Google Analytics Dashboard gives you the ability to view your Google Analytics data in your WordPress dashboard. You can also alow other users to see the same dashboard information when they are logged in or embed parts of the data into posts or as part of your theme.

The biggest advantage of this plugin in my view is that it adds sparklines in the “posts -> edit” page in the admin area.

Analytics360
I don’t use this one much. But one feature it has that I find interesting is that is adds information of when you posted something with the trend line of the google analytics traffic data. It also mixes data from MailChimp’s, which I don’t use.

MailChimp’s Analytics360 plugin allows you to pull Google Analytics and MailChimp data directly into your dashboard, so you can access robust analytics tools without leaving WordPress.

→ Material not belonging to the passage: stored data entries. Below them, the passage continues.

Computed values

| formula | space group | case | method | result |
|---|---|---|---|---|
| trigonal Ti2CoPd2Si4 | No. 164 | on the lattice of Ti2CoNi2Si4 | r²SCAN | mean nearest-neighbour (NN) spacing 2.325 Å; average distance from the Pd site to its 8 nearest neighbors 2.414 Å |
| monoclinic Na4GaBr5 | No. 12 | on the lattice of Na4GaI5 | HSE06 | mean nearest-neighbour (NN) spacing 3.185 Å; average distance from the Br site to its 6 nearest neighbors 3.263 Å |
| tetragonal LiAgCrO4 | No. 82 | on the lattice of LiAgMoO4 | PBEsol | mean nearest-neighbour (NN) spacing 1.806 Å; average distance from the Cr site to its 4 nearest neighbors 1.662 Å |
| orthorhombic Al4NP2Sb | No. 25 | on the lattice of Ga4NP2Sb | r²SCAN | mean nearest-neighbour (NN) spacing 2.280 Å; mean distance between the Al site and its first-shell neighbors 2.314 Å |
| rhombohedral Ca4Ni4Si3Ge | No. 146 | on the lattice of Ca4Pt4Si3Ge | r²SCAN | mean nearest-neighbour (NN) spacing 2.514 Å; average distance from the Ni site to its 3 nearest neighbors 2.290 Å |
| orthorhombic WTi3O8 | No. 71 | +2.4% biaxial strain in the (001) plane, other dimensions held | r²SCAN | mean nearest-neighbour (NN) spacing 1.989 Å; minimum first-shell distance around W 2.007 Å; longest W bond length in the first coordination shell 2.008 Å |
| monoclinic Hf4Pt2In5 | No. 10 | -2.25% biaxial strain in the (001) plane, other dimensions held | r²SCAN | mean nearest-neighbour (NN) spacing 2.775 Å; minimum first-shell distance around In 2.799 Å; longest In bond length in the first coordination shell 3.450 Å |
| Zr8V | I4/mmm | +3% biaxial strain in the (001) plane, other dimensions held | r²SCAN | mean nearest-neighbour (NN) spacing 3.028 Å; minimum first-shell distance around Zr 2.937 Å; longest Zr bond length in the first coordination shell 3.554 Å |
| NbW2Mo8 | C2/m | +2.4% biaxial strain in the (001) plane, other dimensions held | r²SCAN | mean nearest-neighbour (NN) spacing 2.733 Å; minimum first-shell distance around Nb 2.755 Å; longest Nb bond length in the first coordination shell 2.830 Å |
| monoclinic Mn3FeB3C | No. 6 | +2.4% biaxial strain in the (001) plane, other dimensions held | PBEsol | mean nearest-neighbour (NN) spacing 1.951 Å; minimum first-shell distance around B 1.749 Å; longest B bond length in the first coordination shell 1.797 Å |
| rhombohedral Mg3Hg4Se2Te5 | No. 160 | on the lattice of Cd3Hg4Se2Te5 | r²SCAN | mean nearest-neighbour (NN) spacing 2.766 Å; average distance from the Mg site to its 4 nearest neighbors 2.748 Å |
| Cd5Zn2S6Se | R3m | -3% uniaxial strain along [0001], other dimensions held | r²SCAN | mean nearest-neighbour (NN) spacing 2.437 Å; minimum first-shell distance around Zn 2.296 Å; longest Zn bond length in the first coordination shell 2.464 Å |
| Ir4Au5 | I4/mmm | on the lattice of Ir4Pd5 | r²SCAN | mean nearest-neighbour (NN) spacing 2.661 Å; average distance from the Au site to its 10 nearest neighbors 2.726 Å |
| monoclinic MoPt2S6 | No. 12 | on the lattice of MoPt2Se6 | r2SCAN+rVV10 | mean nearest-neighbour (NN) spacing 2.436 Å; average distance from the S site to its 3 nearest neighbors 2.457 Å |
| orthorhombic YAuOS | No. 67 | on the lattice of LaAuOS | PBEsol | mean nearest-neighbour (NN) spacing 2.335 Å; average distance from the Y site to its 4 nearest neighbors 2.291 Å |
| tetragonal Nb4O5 | No. 137 | -2.4% biaxial strain in the (110) plane, other dimensions held | r²SCAN | mean nearest-neighbour (NN) spacing 2.062 Å; minimum first-shell distance around O 2.047 Å; longest O bond length in the first coordination shell 2.167 Å |
| tetragonal TaMoCo5Pt | No. 123 | on the lattice of TaMoCo5Ni | r²SCAN | mean nearest-neighbour (NN) spacing 2.491 Å; average distance from the Pt site to its 12 nearest neighbors 2.579 Å |
| orthorhombic Fe8Co3Pt2Ni3 | No. 38 | +1.6% biaxial strain in the (100) plane, other dimensions held | PBEsol | mean nearest-neighbour (NN) spacing 2.521 Å; minimum first-shell distance around Co 2.467 Å; longest Co bond length in the first coordination shell 2.606 Å |
| La2AgGa | Fm-3m | on the lattice of La2AgSi | r²SCAN | mean nearest-neighbour (NN) spacing 3.260 Å; average distance from the Ga site to its 8 nearest neighbors 3.260 Å |
| tetragonal MnAlSn | No. 129 | spins 90° spiral | PBEsol | mean nearest-neighbour (NN) spacing 2.619 Å |
| tetragonal NpRh2Ge2 | No. 139 | +4.5% uniaxial strain along [001], other dimensions held | PBEsol | mean nearest-neighbour (NN) spacing 2.595 Å; minimum first-shell distance around Rh 2.455 Å; longest Rh bond length in the first coordination shell 2.455 Å |
| monoclinic LiBi4Nb3O14 | No. 15 | +4.5% shear strain between [001] and [010] | HSE06 | mean nearest-neighbour (NN) spacing 1.974 Å; minimum first-shell distance around Nb 1.849 Å; longest Nb bond length in the first coordination shell 2.236 Å |
| Cd4SnSTe4 | R-3m | on the lattice of Pb4SnSTe4 | r²SCAN | mean nearest-neighbour (NN) spacing 3.149 Å; average distance from the Cd site to its 6 nearest neighbors 3.175 Å |
| Sc2GeS4 | Fd-3m | on the lattice of Sc2GeSe4 | r²SCAN | mean nearest-neighbour (NN) spacing 2.690 Å; average distance from the S site to its 4 nearest neighbors 2.692 Å |
| C14H12N2O4 | P-1 | at 1.5 GPa | r2SCAN+D3(BJ) | mean nearest-neighbour (NN) spacing 1.134 Å; minimum first-shell distance around H 1.077 Å |
| orthorhombic EuNi | No. 63 | on the lattice of EuPd | PBEsol | mean nearest-neighbour (NN) spacing 2.642 Å; average distance from the Ni site to its 9 nearest neighbors 2.927 Å |
| orthorhombic VMoB | No. 63 | on the lattice of TaMoB | r²SCAN | mean nearest-neighbour (NN) spacing 2.234 Å; average distance from the V site to its 6 nearest neighbors 2.378 Å |
| hexagonal ZrRuSi | No. 189 | +2.4% shear strain between [1-100] and [0001] | r²SCAN | mean nearest-neighbour (NN) spacing 2.565 Å; minimum first-shell distance around Zr 2.701 Å; longest Zr bond length in the first coordination shell 3.080 Å |
| trigonal Sc2O2Se | No. 164 | on the lattice of Tm2O2Se | PBEsol | mean nearest-neighbour (NN) spacing 2.308 Å; average distance from the Sc site to its 4 nearest neighbors 2.197 Å |
| orthorhombic FeGaIn | No. 47 | on the lattice of FeGaAl | PBEsol | mean nearest-neighbour (NN) spacing 2.424 Å; average distance from the In site to its 10 nearest neighbors 2.655 Å |
| Cd3MgS2Te2 | Pmm2 | +1.6% biaxial strain in the (100) plane, other dimensions held | r²SCAN | mean nearest-neighbour (NN) spacing 2.668 Å; minimum first-shell distance around Mg 2.534 Å; longest Mg bond length in the first coordination shell 2.792 Å |
| orthorhombic Hg4ZnSe4Te | No. 44 | +2% biaxial strain in the (001) plane, other dimensions held | r²SCAN | mean nearest-neighbour (NN) spacing 2.679 Å; minimum first-shell distance around Hg 2.712 Å; longest Hg bond length in the first coordination shell 2.842 Å |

This plugin adds a Piwik stats site to your WordPress dashboard. It’s also able to add the Piwik tracking code to your blog. Piwik is an open source (GPL licensed) web analytics software program. It provides you with detailed real time reports on your website visitors: the search engines and keywords they used, the language they speak, your popular pages and so on…

You can install Piwik more or less like you install WordPress, and then you are left to integrate it into your blog. The only real down side of it for me (compared to google analytics) is the advanced segmentation and pivoting. But in general it is a free, great (and growing!) Web analytics solution.

Woopra Analytics Plugin
I have been using Woopra since their release thanks to lorelle. I enjoy the ability to follow the live actions that are happening inside the blog. Although since woopra went from BETA to GOLD, I lost most interest because the total blogs I track have more traffic volume then woopra allow tracking in their free account. But small bloggers could find the service gratifying.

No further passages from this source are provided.